Raymond Chandler Didn’t Care About Plot

Raymond Chandler

I’ve always found Raymond Chandler’s writing to be inspirational, sublime, and maddening. I have no idea how many times I’ve read Farewell, My Lovely, and there’s still a lot about it I just don’t get. The work is an adventure tale, a work of art, and a puzzle. Chandler broke a lot of rules. But I, and countless other fans, keep coming back.

This retrospective on Chandler’s unique approach in Literary Hub echoes my feelings toward this gifted and driven artist:

Looking at Chandler’s work in retrospect, it seems fair to say that he wasn’t really a “mystery writer”—or not first and foremost. Plots didn’t interest him much. They were just pegs on which to hang characters and language. His plots were not particularly original but that never bothered him. “Very likely Agatha Christie and Rex Stout write better mysteries. But their words don’t get up and walk. Mine do.” And: “I don’t care whether the mystery is fairly obvious but I do care about the people, about this strange, corrupt world we live in and how any man who tries to be honest looks in the end either sentimental or just plain foolish.”

Story construction and the tying up of loose ends never bothered him. When director Howard Hawks was filming The Big Sleep, he cabled Chandler: “Who killed the chauffeur?” Chandler cabled back: “No idea.”

When he himself collaborated with the young Billy Wilder on what was Chandler’s first Hollywood film, Double Indemnity, Wilder observed that “Chandler was a dilettante. He did not like the structure of a screenplay… He was a mess but he could write a beautiful sentence. ‘There is nothing as empty as an empty swimming pool.’ That is a great line.” He would later give his moody one-time partner credit for being “one of the greatest creative minds I’ve ever encountered.”

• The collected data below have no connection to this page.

Estimated by a model fitted to DFT

With ML-estimated HSE06 hybrid DFT, we obtain for a pair made of a Be-for-Hf substitution and a Ti-for-Hf substitution (BeHf–TiHf) in monoclinic hafnia (remark: shallow levels aren't counted) a (-2/-3) level relative to the valence band maximum of 4.26 eV.
With ML-predicted HSE06 hybrid DFT, we obtain for a pair made of a Ca-for-Si substitution and a P-for-Si substitution (CaSi–PSi) in sinoite (disilicon dinitride oxide) (remark: shallow levels aren't counted) a (-1/-3) level relative to the valence band maximum of 5.86 eV.
With ML-estimated HSE06 hybrid DFT, we obtain for a pair made of an Au substitutional and a Sn substitutional (AuSi–SnSi) in silicon (remark: shallow levels aren't counted) a (0/-1) level relative to the valence band maximum of 0.67 eV.
With ML-predicted HSE06 hybrid DFT, we obtain for a pair made of a Sb-for-Si substitution and a Zr-for-Si substitution (SbSi–ZrSi) in β-silicon nitride (remark: shallow levels aren't counted) a (-2/-3) level relative to the valence band maximum of 5.24 eV.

Machine-learning estimates, not calculations

When B2 PrMg (110) grown on hexagonal MoN (101̄0) is calculated with ML-predicted r2SCAN+rVV10, the ideal work of separation (W_sep) is 3.04 J/m^2.
When hexagonal Ti₃Se₄ (101̄0) grown on cubic YPd₃ (110) is calculated with ML-predicted r2SCAN+rVV10, the ideal work of separation (W_sep) is 1.98 J/m^2.
When AuCu3-type TmIn₃ (111) grown on ε-GaSe (0001) is calculated with ML-predicted r2SCAN+rVV10 (remark: this method failed a lab check: work of separation), the ideal work of separation (W_sep) is 0.51 J/m^2.
We ran ML-predicted r2SCAN+rVV10 on P63/mcm Ti5Si3(10-10) on P4/mmm TiAlN2(001) [rock salt (100)] and found that its ideal work of separation (W_sep) is 3.4 J/m^2.
We ran ML-predicted r2SCAN+rVV10 on cubic Laves phase PrPt₂ (110) grown on rhombohedral Ga₂O₃ (011̄2) (remark: this method failed a lab check: work of separation) and found that its ideal work of separation (W_sep) is 2.13 J/m^2.
We ran ML-predicted r2SCAN+rVV10 on cubic TiN (100) grown on cubic Ca₃SnO (100) (remark: this method failed a lab check: work of separation) and found that its ideal work of separation (W_sep) is 0.74 J/m^2.
When cubic ScSb (100) grown on rhombohedral InSe (0001) is calculated with ML-predicted r2SCAN+rVV10 (remark: this method failed a lab check: work of separation), the ideal work of separation (W_sep) is 0.21 J/m^2.
When hexagonal MoN (101̄0) grown on tetragonal BaNb₄O₆ (001) is calculated with ML-predicted r2SCAN+rVV10, the ideal work of separation (W_sep) is 2.03 J/m^2.
We ran ML-predicted r2SCAN+rVV10 on cubic GaSb (111)A grown on rhombohedral La₂GeI₂ (0001) and found that its ideal work of separation (W_sep) is 0.24 J/m^2.
We ran ML-predicted r2SCAN+rVV10 on cubic Ir (111) grown on hexagonal PbI₂ (0001) (remark: this method failed a lab check: work of separation) and found that its ideal work of separation (W_sep) is 0.53 J/m^2.
We ran ML-predicted r2SCAN+rVV10 on P4mm PbTiO3(100) on P-3m1 CaMg2Bi2(0001) and found that its ideal work of separation (W_sep) is 1.33 J/m^2.
When monoclinic MoO₂ (101̄) grown on cubic Co₂MnSi (110) is calculated with ML-predicted r2SCAN+rVV10, the ideal work of separation (W_sep) is 1.82 J/m^2.
We ran ML-predicted r2SCAN+rVV10 on orthorhombic V₂C (010) grown on tetragonal GeO₂ (100) (remark: this method failed a lab check: work of separation) and found that its ideal work of separation (W_sep) is 3.18 J/m^2.
When Ag(111) on SiC(110) (zinc blende structure) is calculated with ML-predicted r2SCAN+rVV10 (remark: this method failed its lab check), the separation work is 1.94 J/m^2.
We ran ML-predicted r2SCAN+rVV10 on Fm-3m Pb(100) on Fm-3m Cu(110) and found that its ideal work of separation (W_sep) is 2.03 J/m^2.
We ran ML-predicted r2SCAN+rVV10 on half-Heusler VFeSb (100) grown on tetragonal PbTiO₃ (100) and found that its ideal work of separation (W_sep) is 1.65 J/m^2.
Estimated by a model fitted to DFT

[estimated r²SCAN+rVV10] hexagonal Pt2Si3(10-10)/cubic SrO(100) (remark: this method failed a lab check: work of separation): ideal work of separation = 1.2 J m⁻²
[estimated r²SCAN+rVV10] cubic ErSb(100)/cubic TiN(100): ideal work of separation = 1.2 J m⁻²
[estimated r²SCAN+rVV10] W(110) coating on LiTaO3(11−20) (remark: this method failed a lab check: a work of adhesion's change between two substrates): ideal work of separation = 2.1 J m⁻²
[estimated r²SCAN+rVV10] P-3m1 PdTe2(0001) on P63/mcm Zr5Al3C(0001): ideal work of separation = 2.5 J m⁻²
[estimated r²SCAN+rVV10] rhombohedral RbDyO2(10-11)/cubic CaO(100): ideal work of separation = 0.5 J m⁻²
[estimated r²SCAN+rVV10] hexagonal WN(0001)/cubic BaF2(111) (remark: this method failed a lab check: work of separation): ideal work of separation = 0.9 J m⁻²
[estimated r²SCAN+rVV10] R-3m GaGeTe(0001) on Fm-3m SnF3(111): ideal work of separation = 0.2 J m⁻²
[estimated r²SCAN+rVV10] tetragonal ZrO2(001)/orthorhombic LiC(011): ideal work of separation = 0.8 J m⁻²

Machine-learning estimates, not calculations

| Crystal | Space group | Case | Functional | Migration barrier [eV] |
|---|---|---|---|---|
| BAs | F-43m | I migration by the interstitial mechanism, zinc-blende, charge +3 | ML-estimated r²SCAN | 2.5 |
| tetragonal SnO | P4/nmm, No. 129 | Co hopping between interstitial positions, +2 charge state | ML-predicted r²SCAN | 0.59 |
| fluorite-type CoSi2 | Fm-3m, No. 225 | Va_{Co}-mediated H_{Co} diffusion | surrogate r²SCAN | 2.08 |
| bixbyite In2O3 | Ia-3, No. 206 | Mo hopping between interstitial positions, +6 charge state | ML-r²SCAN | 1.72 |
| bcc Ta | Im-3m, No. 229 | Va_{Ta}-mediated H_{Ta} diffusion | surrogate r²SCAN | 0.71 |
| bixbyite Sc2O3 | Ia-3, No. 206 | Fe hopping between interstitial positions, +3 charge state | ML-estimated r²SCAN | 1.46 |
| θ-Al2O3 | C2/m, No. 12 | Va_{Al}-mediated Ag_{Al} diffusion, -5 charge state | surrogate r²SCAN | 2.23 |
| SnO2 | P42/mnm | vanadium migration by the interstitial mechanism, rutile, charge +5 | ML-predicted HSE | 0.65 |
| Ag | Fm-3m | Bi migration by the vacancy mechanism, fcc, on Ag's site, paired with a vacancy of Ag | estimated r²SCAN | 0.72 |
| monoclinic ZrO2 | P21/c, No. 14 | Pd hopping between interstitial positions, +4 charge state | ML-estimated HSE | 3.3 |
| rhombohedral AlLaO3 | R-3c, No. 167 | N hopping between interstitial positions, +3 charge state | estimated r²SCAN | 0.92 |
| orthorhombic NiSi | Pnma, No. 62 | Va_{Si}-mediated Sn_{Si} diffusion | ML-estimated r²SCAN | 1.86 |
Machine-learning estimates, not calculations

formula & system & theory & binding energy of the complex formed via Mo_In(+2) + Ti_In(+1) → Mo_In–Ti_In(+3) [eV] \\
\hline
bixbyite In2O3 & substitutional Mo on the In site and Ti substituting for In side by side & ML-predicted HSE06 & -0.54 \\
Machine-learned estimates follow: all values approximate what the named method would give, and none is a calculation or measurement. Some random noise has been added.

For TiN(001) in contact with Ti-ended Ti3AlC2(0001) (312 MAX structure) across an interface containing O at a dose of 8.2e14 cm^-2 (remark: not checked against measurements), the relaxed film-substrate work of separation at the estimated r2SCAN level of theory is 1.0 J/m2.
Estimated HSE06 puts the pair stabilization energy (energy saved by combining two neutral defects into a neutral complex) for a complex of Hf on the Ge sublattice and a single Au atom replacing Ge at nearest-neighbour separation in SiGe (F-43m) at 0.42 eV.
Evaluating the pair binding energy for the 1NN complex of an extra Cr atom between lattice sites with N substituting for Ge in germanium (remark: all defects neutral) with estimated HSE06 gives about 3.0 eV.
Within the estimated r2SCAN approximation, the segregation energy (dopant energy at the best interface site minus that inside the semiconductor) for the TaNi2Ga (relaxed from COD 1522471)/Si(110) heterointerface hosting Au at an interstitial site (remark: an idealized interface) takes the value -3.3 eV.
Turning to an extra Pt atom between lattice sites as a nearest neighbour of Be on the Ge sublattice in Ge (remark: all defects neutral), the estimated HSE06 defect-defect binding energy amounts to 1.47 eV.
The predicted pair binding strength (energy by which the neutral pair lies below its separate neutral constituents) for a pair of adjacent defects in HfO2 (Pca21) comprising the Si_Hf substitutional defect and one Ni atom in an interstitial position, using estimated HSE06, is 2.5 eV.
The estimated r2SCAN data give the best-site segregation energy (interface minus semiconductor interior) for the Na_i defect at the buried interface of GdSi-covered Ge(001) (remark: an idealized interface) as about -1.8 eV.
The estimated HSE06 result for the defect binding energy (pair and separate parts all uncharged, positive means bound) of the Cu interstitial in the first coordination shell of a single vanadium atom replacing Ge in SiGe, ordered as zinc blende (the real alloy is random) is 2.1 eV.

Machine-learning estimates, not calculations

| compound | theory | remark | result |
|---|---|---|---|
| scandium antimonide (100) (Fm$\bar{3}$m) deposited on tantalum nitride (100) (Fm$\bar{3}$m) | surrogate r2SCAN+rVV10 | - | interface separation energy 1.34 J m-2 |
| LaPd$_3$ (111) (Pm$\bar{3}$m) deposited on erbium antimonide (100) (Fm$\bar{3}$m) | surrogate r2SCAN+rVV10 | - | interface separation energy 1.79 J m-2 |
| CuZn (110)/strontium stannate (001) | surrogate r2SCAN+rVV10 | this method failed a lab check: a work of adhesion's change between two substrates | work of interfacial separation per unit area 1.31 J m-2 |
| HoTl (100) (Pm$\bar{3}$m) deposited on gadolinium orthogallate (001) (Pnma) | surrogate r2SCAN+rVV10 | this method failed a lab check: work of separation | interface separation energy 2.59 J m-2 |
| trinickel phosphide (110) (I$\bar{4}$) deposited on ScPt$_3$ (100) (Pm$\bar{3}$m) | surrogate r2SCAN+rVV10 | - | interface separation energy 3.32 J m-2 |
| titanium diantimonide (110) (I4/mcm) deposited on SrPd$_2$ (111) (Fd$\bar{3}$m) | surrogate r2SCAN+rVV10 | - | interface separation energy 2.37 J m-2 |
| I4/m Ti5Te4(110) on R-3m PdCoO2(0001) | surrogate r2SCAN+rVV10 | - | interface separation energy 2.96 J m-2 |
| tantalum dioxide (100) (P4$_2$/mnm) deposited on argon (111) (Fm$\bar{3}$m) | surrogate r2SCAN+rVV10 | this method failed a lab check: work of separation | interface separation energy 0.16 J m-2 |
| strontium metaantimonate (10$\bar{1}$1) (P$\bar{3}$1m) deposited on hafnium oxide (110) (Fm$\bar{3}$m) | surrogate r2SCAN+rVV10 | - | interface separation energy 2.01 J m-2 |
| sodium yttrium sulfide (0001) (R$\bar{3}$m) deposited on bismuth oxysulfide (021) (Pnnm) | surrogate r2SCAN+rVV10 | - | interface separation energy 0.82 J m-2 |
| boron subphosphide (0001) (R$\bar{3}$m) deposited on aluminum nitride (10$\bar{1}$0) (P6$_3$mc) | surrogate r2SCAN+rVV10 | - | interface separation energy 3.57 J m-2 |
| dimolybdenum boride (001) (I4/mcm) deposited on ZrRu (111) (Pm$\bar{3}$m) | surrogate r2SCAN+rVV10 | - | interface separation energy 4.7 J m-2 |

Approximate values: calculated results with some random noise added.

The approximate r²SCAN metastable charge-state transition level (3−/4−) referenced to the VBM for a Si vacancy neighboring an As atom occupying a Si lattice site in alpha-quartz SiO2 (P3_221, trigonal) (remark: As_Si–v_Si(-3) may not be converged) is about 6.0 eV.
Approximate HSE06 | an interstitial K atom neighboring a Ga atom occupying a Si lattice site in alpha-quartz SiO2 (remark: the host may rearrange around Ga_Si–K_i(-2); some electrons of Ga_Si–K_i(-2) may be the host's own) | metastable charge-state transition level (1−/2−) referenced to the VBM | 6.5 eV
When a Zr atom occupying a Ga lattice site neighboring a C atom occupying an O lattice site in β-Ga2O3 (remark: C_O–Zr_Ga(+4) has rearranged away from the named sites; C_O–Zr_Ga(+4) may not be converged) is treated with approximate HSE06, the metastable charge-state transition level (4+/3+) referenced to the VBM is 1.99 eV.
Approximate HSE06 puts the metastable charge-state transition level (3+/2+) referenced to the VBM for B on Si's site next to N on O's site in HfSiO4 (I41/amd) at 1.97 eV.
The metastable charge-state transition level (2+/1+) referenced to the VBM for a N atom occupying an O lattice site in monoclinic ZrO2 (P2_1/c, monoclinic), according to approximate r²SCAN, is about 1.76 eV.
For C on O's site next to Zr on Hf's site in HfO2 (Pca21), we find the approximate HSE06 metastable charge-state transition level (1−/2−) referenced to the VBM to be about 3.1 eV.
Applied to a C atom occupying an O lattice site in rutile SnO2 (P4_2/mnm, tetragonal) (remark: C_O(+6) may not be converged; the host may rearrange around C_O(+6)), approximate PBE0 gives the metastable charge-state transition level (6+/5+) referenced to the VBM as about 1.75 eV.
For reference, the approximate r²SCAN metastable charge-state transition level (1−/2−) referenced to the VBM for a strontium divacancy in tetragonal TiSrO3 (I4/mcm, tetragonal) (remark: sensitive to the host's soft mode; the perfect host can distort, which the reference lacks; the host may rearrange around v_Sr–v_Sr(-1)) is about 0.79 eV.
With the approximate PBE0 functional, the metastable charge-state transition level (0/1−) referenced to the VBM for an interstitial O atom in beta-Si3N4 works out to 2.92 eV.
Estimated by a model fitted to DFT

{"formula": "m-HfO2", "case": "Be on Hf's site next to C on O's site", "xc": "ML-HSE06", "remark": "shallow levels aren't counted", "location of ε(+4/+2) above the valence band edge [eV]": 2.25}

We used a machine-learned model to estimate what the named method would give for every value below; these are not calculations or measurements. Some random noise has been added.

If you need the pair binding strength (energy by which the neutral pair lies below its separate neutral constituents) for a complex of one O atom in an interstitial position and an extra C atom between lattice sites at nearest-neighbour separation in bixbyite In2O3, ML-predicted HSE06 gives 3.4 eV.
The pair stabilization energy (energy saved by combining two neutral defects into a neutral complex) that ML-predicted HSE06 assigns to a single Ag atom replacing C paired with a single Co interstitial at nearest-neighbour distance in diamond is 4.8 eV.
Evaluating the defect-defect binding energy for interstitial H adjacent to the C interstitial in rutile GeO2 (remark: all defects neutral) with ML-predicted HSE06 gives 1.8 eV.
Property: binding energy (drop in energy from two distant neutral defects to one neutral pair); system: the nearest-neighbour pair of the Hf adatom and the Pd_Mo substitutional defect in monolayer MoSe2; ML-predicted HSE06 value: about 3.3 eV.
The short answer is that the ML-predicted HSE06 defect-pair binding energy (all species neutral, positive for attraction) for the Bi_O substitutional defect immediately neighbouring interstitial Cr in La2O3 (P-3m1) is 3.52 eV.
Estimated pairing energy (isolated neutral defects minus neutral pair, positive if bound) for substitutional Ta on the W site as a nearest neighbour of one F atom in an interstitial position in WSe2 (P63/mmc) (ML-predicted HSE06): 0.87 eV.
ML-predicted HSE06 predicts the neutral-pair binding energy for a complex of Ru substituting for Cu and the N_O substitutional defect at nearest-neighbour separation in cuprite Cu2O to be 1.9 eV.
Next is one Ni atom in an interstitial position paired with Br occupying one O site at nearest-neighbour distance in MgO, where ML-predicted HSE06 puts the binding energy (energy released when two neutral defects form a neutral pair) at 0.21 eV.
With ML-predicted HSE06, the binding energy (energy released when two neutral defects form a neutral pair) for Bi on the Si sublattice with Sc at an interstitial site as its nearest neighbour in HfSiO4 is 3.72 eV.
Applied to the nearest-neighbour pair of the V_Sb defect and an interstitial B atom in GaSb (F-43m), ML-predicted HSE06 gives the binding energy (neutral pair relative to its separate neutral parts, positive if bound) as 3.61 eV.
The ML-predicted HSE06 value of the defect-defect binding energy for HfZrO4 (Pc) with substitutional N on the O site sitting right next to the Zr vacancy (remark: all defects neutral) is 2.42 eV.
Within ML-predicted HSE06, the pair binding strength (energy by which the neutral pair lies below its separate neutral constituents) for the 1NN complex of Fe occupying one B site with Ni on the B sublattice in bulk hexagonal BN comes to 0.1 eV.
These calculated values have been blurred a little, so none is exact

* diamond, S_C substitution next to substitutional Si on the C sublattice: approximate HSE06 transition level above valence band (0/-1) 5.28 eV
* tetragonal SrTiO3, Mg atom occupying a Ti site: approximate HSE06 (remark: sensitive to the host's soft mode; the perfect host can distort, which the reference lacks; the host may rearrange around Mg_Ti(0)) 0/-2 ionization level above the VBM 0.76 eV
* α-Al2O3, titanium atom occupying an aluminum site beside silicon at an aluminum site: approximate HSE06 thermodynamic charge transition level (-1/-2) from the valence band 7.05 eV
* β-Ga2O3, substitutional fluorine on the oxygen sublattice beside a fluorine atom occupying an oxygen site: approximate HSE06 binding energy of the neutral pair -0.1 eV
* monoclinic HfO2, Mg_Hf substitution next to W at a Hf site: approximate HSE06 (remark: some electrons of W_Hf(-3) may be the host's own) binding energy (positive if they attract) (Fermi level at the conduction band's bottom) -0.73 eV
* Si in Fd-3m, interstitial O atoms with charge 0, diamond-cubic: approximate HSE06 (remark: At the highest saddle the closed shell isn't the lowest electronic state) rate-limiting migration barrier (in all three dimensions) 2.72 eV
* bromellite (BeO), F on O's site next to a vacancy of Be: approximate HSE06 position of the +1/0 level above the VBM 1.28 eV
* monoclinic ZrO2, nearest-neighbour pair of the Cl-on-O substitution and Y substituting for Zr: approximate HSE06 (remark: the host may rearrange around Cl_O–Y_Zr(+2)) thermodynamic charge transition level (+2/0) from the valence band 1.07 eV
* 2H-AlN, Ge at a site normally held by Al directly beside a single N vacancy: approximate HSE06 (remark: Ge_Al–v_N(-4) may not be converged) complex binding energy for total charge -4 3.63 eV
* zinc-blende BAs, Sb(i)(+1): approximate HSE06 migration energy (in all three dimensions) 3.33 eV
* β-Si3N4 in P63/m, substitutional Mg on the Si site immediately neighbouring one Mg atom in place of a host Si atom: approximate HSE06 (remark: the host may rearrange around Mg_Si–Mg_Si(0); the host may rearrange around Mg_Si–Mg_Si(-1)) (0/-1) level measured from the valence band maximum 1.33 eV
* W in Im-3m, Co hopping via vacancies, bcc, on W's site, paired with a vacancy of W: approximate r2SCAN migration barrier (in all three dimensions) 2.16 eV
* periclase (MgO), Ti substituting for Mg and substitutional F on the O site on neighbouring sites: approximate HSE06 neutral-state association energy 0.72 eV
* bixbyite In2O3, Si on In's site next to Zr on In's site: approximate HSE06 charge-neutral pair binding energy -0.19 eV
* Si2N2O, Ni(i) in charge state +1, orthorhombic, unpaired electrons: 1: approximate HSE06 diffusion barrier (along [0 0 1]) 0.13 eV
* InGaZnO4 in P2/m, diffusing Mn interstitials with charge +2, ordered crystalline, unpaired electrons: 5: approximate r2SCAN (remark: In r2SCAN a form with the displaced host atom further from the guest, or the host further rearranged, lies up to 0.4 eV below the lowest compact form) energy barrier for diffusion (excluding formation) (along [0 1 0]) 0.63 eV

Estimated by a model fitted to DFT

Fd-3m YRh2(100) on P63/mcm Ta5N6(10-10) / surrogate r2SCAN+rVV10 / separation work: 4.1 J/m2
cubic Ir(100) on cubic NaCl(110) / surrogate r2SCAN+rVV10 (remark: this method failed a lab check: work of separation) / separation work: 0.72 J/m2
P4/nmm PrOCl(001) on Pm-3m SrTiO3(110) / surrogate r2SCAN+rVV10 / separation work: 0.72 J/m2
tetragonal Y2BiO2(103) on trigonal La2O3(01-11) / surrogate r2SCAN+rVV10 (remark: this method failed a lab check: work of separation) / separation work: 1.12 J/m2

Estimated by a model fitted to DFT

Formula; Functional; Separation work [J m-2]
fcc copper(100) on top of tetragonal CuAu(001); ML-estimated r2SCAN+rVV10; 3.45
Estimated by a model fitted to DFT

crystal & symmetry & system & method & result \\
\hline
3C-carborundum & - & C-vacancy-assisted migration of C-site Ru, charge state -2 & estimated r²SCAN & migration barrier 4.8 eV \\
HfO2 & Pca21 & Ag migration by the interstitial mechanism, polar orthorhombic, charge +2 & ML-predicted HSE & migration barrier 1.73 eV \\
α-aluminium oxide & - & Co in an interstitial position complexed with Na in an interstitial position (Co_i–Na_i) & ML-HSE & binding energy (isolated defects minus complex) for p-type limit, EF = Ev -0.9 eV \\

Estimated by a model fitted to DFT

At the ML-estimated r2SCAN+rVV10 level, Fm-3m LaSb(100) on I4/mcm Ta2B(101) shows an ideal work of separation of 2.28 J m⁻².
According to ML-estimated r2SCAN+rVV10, Cmcm LaRh(010) on Pmmn TaNi3(001) has an ideal work of separation of 2.95 J m⁻².
According to ML-estimated r2SCAN+rVV10, β-W(110) with a Cr3Si(110) overlayer has an ideal work of separation of 6.07 J m⁻².
According to ML-estimated r2SCAN+rVV10, Si(111) with a NbSe3(001) overlayer (remark: this method failed a lab check: work of separation) has an ideal work of separation of 1.76 J m⁻².
At the ML-estimated r2SCAN+rVV10 level, Al4C3(0001) with a Ti2O3(0001) overlayer (remark: this method failed a lab check: work of separation) shows an ideal work of separation of 1.55 J m⁻².
According to ML-estimated r2SCAN+rVV10, Nb3Te(100) with a Sb2Te(0001) overlayer has an ideal work of separation of 2.16 J m⁻².
According to ML-estimated r2SCAN+rVV10, Mg2Si(110) with a SrTl(110) overlayer (remark: this method failed a lab check: work of separation) has an ideal work of separation of 1.19 J m⁻².
At the ML-estimated r2SCAN+rVV10 level, Rb2PtS2(001) with a Cu3VS4(100) overlayer shows an ideal work of separation of 1.07 J m⁻².
According to ML-estimated r2SCAN+rVV10, a Fe(110) coating on NbC(110) (remark: this method has passed no lab check, and failed one on pairs that react) has an ideal work of separation of 4.53 J m⁻².
According to ML-estimated r2SCAN+rVV10, a NiAl(110) coating on InTaO4(010) (remark: this method failed a lab check: a work of adhesion's change between two substrates) has an ideal work of separation of 1.86 J m⁻².
According to ML-estimated r2SCAN+rVV10, CuAlSe2(101) with a Cu(100) overlayer (remark: this method failed a lab check: work of separation) has an ideal work of separation of 1.48 J m⁻².
According to ML-estimated r2SCAN+rVV10, Fm-3m Al(100) on P4/mcc NbTe4(110) has an ideal work of separation of 0.74 J m⁻².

Machine-learning estimates, not calculations

ML-predicted r²SCAN+rVV10 run on P42/mnm MoO2(100) on P6/mmm YGa2(10-11) finished: interfacial work of separation = 1.69 J/m^2
ML-predicted r²SCAN+rVV10 run on Pnnm PtGe2(110) on R-3m PtCoO2(01-12) finished: interfacial work of separation = 1.62 J/m^2
ML-predicted r²SCAN+rVV10 run on Pnma NiSi(001) on I4/mmm VNi3(112) finished: interfacial work of separation = 4.17 J/m^2
ML-predicted r²SCAN+rVV10 run on Pm-3m TmTl(111) on I4/mmm ZrH2(101) finished: interfacial work of separation = 1.8 J/m^2
ML-predicted r²SCAN+rVV10 run on P63/mmc Ti(0001) on Pnma YF3(101) (remark: this method failed a lab check: work of separation) finished: interfacial work of separation = 1.05 J/m^2
ML-predicted r²SCAN+rVV10 run on cubic FeNi3(100) with a hexagonal ZrB2(10-11) overlayer finished: interfacial work of separation = 4.23 J/m^2
ML-predicted r²SCAN+rVV10 run on cubic LaH2(110) with a hexagonal Be(0001) overlayer finished: interfacial work of separation = 1.74 J/m^2
ML-predicted r²SCAN+rVV10 run on Pm-3m FeRh(111) on P63/mmc ScTe(10-13) finished: interfacial work of separation = 2.92 J/m^2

I think Chandler’s face reflects the purposeful rebellion and probing intelligence one senses behind the writer’s challenging and endlessly intriguing fiction.

Salman Rushdie on Fantasy

Rushdie

Salman Rushdie, who was knighted in 2007 for his contributions to literature, will speak here in Charlotte at Queens University tomorrow night. He’s earned his honors. Because of Rushdie’s unblinking portrayal of what he deemed religious fanaticism, both Ayatollah Khamenei and Al-Qaeda have called for his murder. In London a few years back, only dumb luck saved him from a fanatic’s book bomb (a real one, not to be confused with one of Larry Correia’s book bombs!).

This is a man who has risked his life for his art. So when Rushdie speaks, he’s worth paying attention to. His observations on fantasy fiction deserve wide circulation:

I think that magical realism is one version of a kind of literature that is found all over the world. It is much older form with, in many ways, a richer tradition than the realist tradition.

These stories are very old. I just thought one of the things I like about the old stories is while they are full of flying carpets and ogres and dragons and things like that, they are completely realistic about human beings. The people you find in the stories are beautifully drawn.

“Ogres and dragons and things like that.” Works for me. And Rushdie’s comment about the power of satire struck me as pitch-perfect: “Satire is the classic weapon that artists have always had against hypocrisy and tyranny.”

Jonathan Swift and Ambrose Bierce would be proud.